WHAT YOU SHOULD DO:
Show every line below where "lithium" can be found.

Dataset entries

=== Begin Enclosure ===

Simulation summary

CdBe3Te4 (Cm) was studied in DFT (PBEsol), where its harmonic mean of the directional hole effective masses equals 0.355 mₑ, its modulus of rigidity (Hill average) equals 28.17 GPa, its VRH-averaged elastic modulus E equals 71.90 GPa, its polycrystalline Poisson's ratio ν (Hill average) equals 0.276 and its vL (polycrystal) equals 4.103 km/s.
Within mBJ, Mg₂GaAl₃O₈ (Cm, no. 8) is found to have a harmonic mean of the directional hole effective masses of 1.792 mₑ.
BeSrF4 (Pmmn) was studied in DFT (LDA) (remark: doubtful), where its harmonic mean of the directional hole effective masses equals 4.370 mₑ.
Within WC, HfTi₃O₈ (Cmmm, no. 65) is found to have a harmonic mean of the directional hole effective masses of 2.517 mₑ.
α-quartz-type gallium(III) arsenate (P3₁21, no. 152) (-0.8% uniaxial strain along [11-20]) was studied in DFT (PBEsol) (remark: doubtful), where its harmonic mean of the directional hole effective masses equals 3.485 mₑ.
beta-lithium metagallate was studied in DFT (PBEsol), where its harmonic mean of the directional hole effective masses equals 1.062 mₑ.
In3GaS6 (R3) (+3% biaxial strain in the (0001) plane, other dimensions held) was studied in DFT (r2SCAN), where its harmonic mean of the directional hole effective masses equals 0.758 mₑ, its energy relative to the unstrained structure equals 23.72 meV per atom and its average in-plane stress (σxx + σyy)/2 (tensile > 0) equals 5.564 GPa.
Within optB86b-vdW, Pb2HfTiO6 (P4/mmm) (at 3 GPa) is found to have a harmonic mean of the directional hole effective masses of 0.440 mₑ.
Sc₂Ge₂Te₅ (P-3m1, no. 164) (at 4 GPa) was studied in DFT (PBE) (remark: doubtful: the gap is so narrow that the bands may be inverted), where its harmonic mean of the directional hole effective masses equals 0.297 mₑ.
perovskite KZnF3 (Pm-3m) (+2% uniaxial strain along [001], other dimensions held) was studied in rSCAN (remark: doubtful), where its harmonic mean of the directional hole effective masses equals 1.136 mₑ.
wurtzite aluminium nitride (-0.8% biaxial strain in the (10-10) plane) was studied in r2SCAN+D3(BJ), where its harmonic mean of the directional hole effective masses equals 0.688 mₑ, its energy relative to the unstrained structure equals 1.780 meV per atom and its average in-plane stress (σxx + σyy)/2 (tensile > 0) equals -3.493 GPa.
lithium bisulfide (Pmc2₁, no. 26) was studied in DFT (PBE), where its harmonic mean of the directional hole effective masses equals 0.986 mₑ.
BST 50/50 (I4mm, no. 107) was studied in DFT (PBE) (remark: doubtful), where its harmonic mean of the directional hole effective masses equals 1.261 mₑ.
wurtzite boron monoarsenide was studied in DFT (r2SCAN), where its harmonic mean of the directional hole effective masses equals 0.280 mₑ.
Within DFT (PBEsol), TlGaSeTe (P4/mbm, no. 127) is found to have a harmonic mean of the directional hole effective masses of 0.435 mₑ and an energy relative to the Fmmm ordering of -4.371 meV per atom.
Within DFT (LDA), Pb₂CaWO₆ (Fm-3m, no. 225) (remark: doubtful) is found to have a harmonic mean of the directional hole effective masses of 1.858 mₑ.
Within PW91, CuPt-ordered InGaP₂ (R3m, no. 160) (+0.5% uniaxial strain along [0001]) is found to have a harmonic mean of the directional hole effective masses of 0.130 mₑ, an energy relative to the unstrained structure of 0.222 meV per atom and a uniaxial tensile stress (negative in compression) of 0.617 GPa.
Within WC, ScInGa2O6 (P3m1) (remark: doubtful) is found to have a harmonic mean of the directional hole effective masses of 1.017 mₑ.
GeSi₃O₈ (C2/m, no. 12) (-1% uniaxial strain along [001]) was studied in DFT (PBE), where its harmonic mean of the directional hole effective masses equals 1.270 mₑ.
AlBN₂ (P3m1, no. 156) (+1% biaxial strain in the (0001) plane) was studied in DFT (PBE), where its harmonic mean of the directional hole effective masses equals 0.815 mₑ.
AlB₂N₃ (R32, no. 155) (at 1 GPa) was studied in rVV10, where its harmonic mean of the directional hole effective masses equals 0.930 mₑ.
CdZnW2O8 (P2) was studied in DFT (PBE) (remark: doubtful), where its harmonic mean of the directional hole effective masses equals 1.240 mₑ.
Within LAK, spinel cadmium aluminum oxide (Fd-3m, no. 227) (remark: doubtful) is found to have a harmonic mean of the directional hole effective masses of 0.812 mₑ.
In₂GaBAs₄ (I-4, no. 82) (-1% biaxial strain in the (100) plane) was studied in DFT (PBEsol), where its harmonic mean of the directional hole effective masses equals 0.084 mₑ, its energy relative to the unstrained structure equals 1.781 meV per atom and its average in-plane stress (σxx + σyy)/2 (tensile > 0) equals -1.193 GPa.
GaAlInB₅N₈ (Pm, no. 6) (-0.75% biaxial strain in the (001) plane) was studied in DFT (PBEsol), where its harmonic mean of the directional hole effective masses equals 0.973 mₑ, its energy relative to the unstrained structure equals 1.153 meV per atom and its average in-plane stress (σxx + σyy)/2 (tensile > 0) equals -2.950 GPa.
Pb₂F₂ClBr (P4mm, no. 99) (-1.5% uniaxial strain along [100]) was studied in DFT (PBE) (remark: doubtful), where its harmonic mean of the directional hole effective masses equals 1.446 mₑ.
Sc₂AlGaO₆ (R3, no. 146) was studied in DFT (PBEsol) (remark: doubtful), where its harmonic mean of the directional hole effective masses equals 1.249 mₑ.
Ga2AlAs3 (Cm) was studied in DFT (PBE), where its harmonic mean of the directional hole effective masses equals 0.097 mₑ and its energy relative to the Imm2 ordering equals -0.233 meV per atom.
YSc₃AlN₅ (Cm, no. 8) was studied in MS2, where its harmonic mean of the directional hole effective masses equals 0.445 mₑ.
WZ gallium monoarsenide was studied in DFT (r2SCAN), where its harmonic mean of the directional hole effective masses equals 0.137 mₑ, its modulus of rigidity (Hill average) equals 46.73 GPa, its VRH-averaged elastic modulus E equals 115.5 GPa, its stiffness matrix element C11 equals 140.5 GPa and its stiffness matrix element C12 equals 46.01 GPa. Experimentally, GaAs (F-43m) has a hole mass of 0.5 m_e (averaged) and a shear modulus of 46.6 GPa. Experimentally, GaAs (zincblende, F-43m) has a Young's modulus of 120 GPa.
Within PW91, Ga₂AlN₃ (P3m1, no. 156) (+3% uniaxial strain along [11-20], other dimensions held) is found to have a harmonic mean of the directional hole effective masses of 0.450 mₑ, an energy relative to the unstrained structure of 10.64 meV per atom and a uniaxial tensile stress (negative in compression) of 9.607 GPa.
ZrO2 (Pca21) (+3% biaxial strain in the (100) plane, other dimensions held) was studied in DFT (PBE), where its harmonic mean of the directional hole effective masses equals 1.848 mₑ, its energy relative to the unstrained structure equals 29.34 meV per atom and its average in-plane stress (σxx + σyy)/2 (tensile > 0) equals 13.25 GPa.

=== End Enclosure ===

ANSWER BELOW:
beta-lithium metagallate was studied in DFT (PBEsol), where its harmonic mean of the directional hole effective masses equals 1.062 mₑ.
lithium bisulfide (Pmc2₁, no. 26) was studied in DFT (PBE), where its harmonic mean of the directional hole effective masses equals 0.986 mₑ.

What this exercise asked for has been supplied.